According to the press release about Couche-Tard's letter to Casey's shareholders, how much per share in cash has Couche-Tard offered for the outstanding common stock of Casey's?

# Text for analysis
※ ※ ※
ATD.A, ATD.B / TSX
LAVAL, QC, Aug. 19 /CNW Telbec/ - Alimentation Couche-Tard Inc. ("Couche-Tard") today mailed a letter to the shareholders of Casey's General Stores, Inc. ("Casey's") (NASDAQ: CASY) along with its definitive proxy materials in connection with the 2010 annual meeting of shareholders of Casey's to be held on September 23, 2010. Couche-Tard is soliciting votes to, among other things, elect its slate of eight highly qualified, independent candidates to the Casey's board of directors.
Alain Bouchard, President and Chief Executive Officer of Couche-Tard commented, "We are confident our candidates for the Casey's Board will bring independent oversight and exercise independent judgment in considering our all-cash offer. Without our offer, and especially given the impediments placed by Casey's in the path of any change of control transaction, we firmly believe that the shareholders of Casey's should expect that opportunities to realize a significant premium for their shares of common stock of Casey's will be non-existent in the near future. We urge the Casey's shareholders to send a clear and strong message to their Board that the Casey's shareholders want directors who will act in their best interests by voting FOR our highly qualified candidates at the Casey's annual meeting."
The full text of the letter sent today to shareholders of Casey's follows:
August 19, 2010
Dear Casey's General Stores Shareholder:
Alimentation Couche-Tard Inc. ("Couche-Tard") is North America's largest
convenience store owner in terms of company-operated stores and has a
network of 5,878 stores located in 43 States and in the District of
Columbia and in all ten provinces of Canada. Couche-Tard operates such
stores under its proprietary brands Circle K(R), Mac's(R) and
Couche-Tard(R). Couche-Tard has offered to acquire all of the outstanding
shares of common stock of Casey's General Stores, Inc. for $36.75 per
share in cash. We are writing directly to you because, despite our
repeated attempts to engage in a dialogue with Casey's, your Board of
Directors (the "Casey's Board") has thus far refused to negotiate with
Couche-Tard, not allowed us to conduct any due diligence and taken
actions to impede our premium offer.
It is important that the shareholders of Casey's, as the real owners of
the Company, decide for themselves the merits of Couche-Tard's all-cash
premium offer without obstruction or obfuscation by the Casey's Board.
At the September 23, 2010 Annual Meeting of Shareholders of Casey's, you
will have the opportunity to elect eight new, independent and qualified
directors nominated by Couche-Tard who are committed to maximizing value
for all shareholders of Casey's. We are confident our director nominees
will bring independent oversight and accountability to the Casey's Board
and exercise independent judgment in considering our all-cash premium
Please vote TODAY by telephone, by Internet or by signing, dating and
returning the enclosed BLUE proxy card in the postage-paid envelope
COUCHE-TARD'S $36.75 PER SHARE CASH OFFER PROVIDES AN IMMEDIATE CASH
PREMIUM AND A HIGHLY ATTRACTIVE MULTIPLE FOR YOUR INVESTMENT IN CASEY'S
Our compelling $36.75 per share all-cash offer provides you with the
opportunity to realize immediate cash premium value for your investment.
※ ※ ※
# Raw data

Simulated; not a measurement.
{"formula": "TiCuZn2", "space_group": "F-43m", "property": "relaxed structure and formation energy", "method": {"name": "r²SCAN", "program": "dft", "known_error": "On alloys and other crystals with few anions or none in our tests, it missed measured formation enthalpies by 0.05 eV per atom and volumes by 1.5% on average. Its competing phases and elements may have used any of our builds. Put on one zero, their energies agreed within 0.13 meV per atom in nine of ten, but about one magnetic run in fifty ended in another state."}, "notes": ["A learned potential took the relaxation's first steps, and DFT finished it. No distortion of lower symmetry was looked for, except any that an order of spins or orbitals brings, so the crystal may be unstable against one.", "The hull is built from a list of measured and predicted phases of these elements, in the same method. Most of those were relaxed by a learned potential and then loosely by DFT, which in a few left the potential's cell as it was.", "In our tests the cohesive energies of 22 transition metals missed by 0.4 eV per atom on average, and a compound carries its elements' errors in proportion.", "The states at the Fermi level are averaged over about 0.1 eV.", "A label such as Zn1 counts that element's sites, in the structure's order.", "The formation energy is relative to ω-Ti (lower in r²SCAN than its usual form), fcc Cu and hcp Zn.", "Our list of phases has no other structure of this formula, so none was compared."], "values": {"formation_energy_eV_per_atom": -0.175, "energy_above_hull_meV_per_atom": 52, "cohesive_energy_eV_per_atom": 3.06, "band_gap_eV": 0.0, "states_at_fermi_level_per_eV_per_atom": 0.44, "unenhanced_sommerfeld_coefficient_mJ_per_K2_per_mol_of_atoms": 1.03, "density_g_per_cm3": 7.37, "volume_Å3_per_atom": 13.64, "magnetic_order": "none", "dimensions_of_bonding": 3, "is_polar": false, "nearest_neighbours_Å": {"Cu–Zn": 2.61, "Ti–Cu": 2.61, "Ti–Zn": 2.61}, "neighbours": {"Ti": "4 Cu at 2.61 Å and 10 Zn (4 at 2.61 and 6 at 3.01 Å)", "Cu": "10 Zn (4 at 2.61 and 6 at 3.01 Å) and 4 Ti at 2.61 Å", "Zn1": "4 Cu at 2.61 Å, 4 Zn at 2.61 Å and 6 Ti at 3.01 Å", "Zn2": "4 Ti at 2.61 Å, 4 Zn at 2.61 Å and 6 Cu at 3.01 Å"}, "lowest_mixture_of_other_formulas": [{"formula": "TiZn2", "space_group": "P6_3/mmc", "share_of_atoms": 0.6, "formation_energy_eV_per_atom": -0.29, "structure_is_from": "the Materials Project"}, {"formula": "Cu3Zn", "space_group": "Pm-3m", "share_of_atoms": 0.2, "formation_energy_eV_per_atom": -0.076, "structure_is_by_analogy": true}, {"formula": "TiCu2Zn", "space_group": "Fm-3m", "share_of_atoms": 0.2, "formation_energy_eV_per_atom": -0.19, "structure_is_from": "the Materials Project"}], "energy_above_that_mixture_meV_per_atom": 52}, "structure": {"cell": {"a": 6.021}, "sites": [["Ti", "4a", 0, 0, 0], ["Cu", "4c", 0.25, 0.25, 0.25], ["Zn", "4b", 0.5, 0.5, 0.5], ["Zn", "4d", 0.75, 0.75, 0.75]], "relaxed_in": "r²SCAN", "before_relaxation": {"source": "a calculated one from the Open Quantum Materials Database", "space_group": "F-43m", "cell": {"a": 6.084}, "sites": [["Ti", "4a", 0, 0, 0], ["Cu", "4c", 0.25, 0.25, 0.25], ["Zn", "4b", 0.5, 0.5, 0.5], ["Zn", "4d", 0.75, 0.75, 0.75]]}}, "notes_on_the_results": {"notes": ["No lower state came from starting with parallel or opposed spins."]}, "run_times": {"relaxation_and_ground_state": ["The learned potential PET-MAD, first guess at the structure, which DFT may not use (4 atoms): 14 s on 4 vCPUs (Intel Xeon).", "r²SCAN single point, 7 runs: from 5 s (4 atoms, 8×8×8 k-mesh, light settings) to 18 s (8 atoms, 256 k-points, spin-polarised, light settings) on 4 vCPUs, summing to 66 s.", "r²SCAN relaxation, 2 runs (4 atoms, 4 steps): 7 s (9×9×9 k-mesh) and 17 s (16×16×16 k-mesh) on 4 vCPUs (AMD EPYC).", "r²SCAN single point with band energies (4 atoms, 9×9×9 k-mesh, bands at 145 k-points): 12 s on 4 vCPUs (Intel Xeon).", "Together these used 7.7 vCPU-minutes."]}}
※ ※ ※
# Answer below
$36.75 per share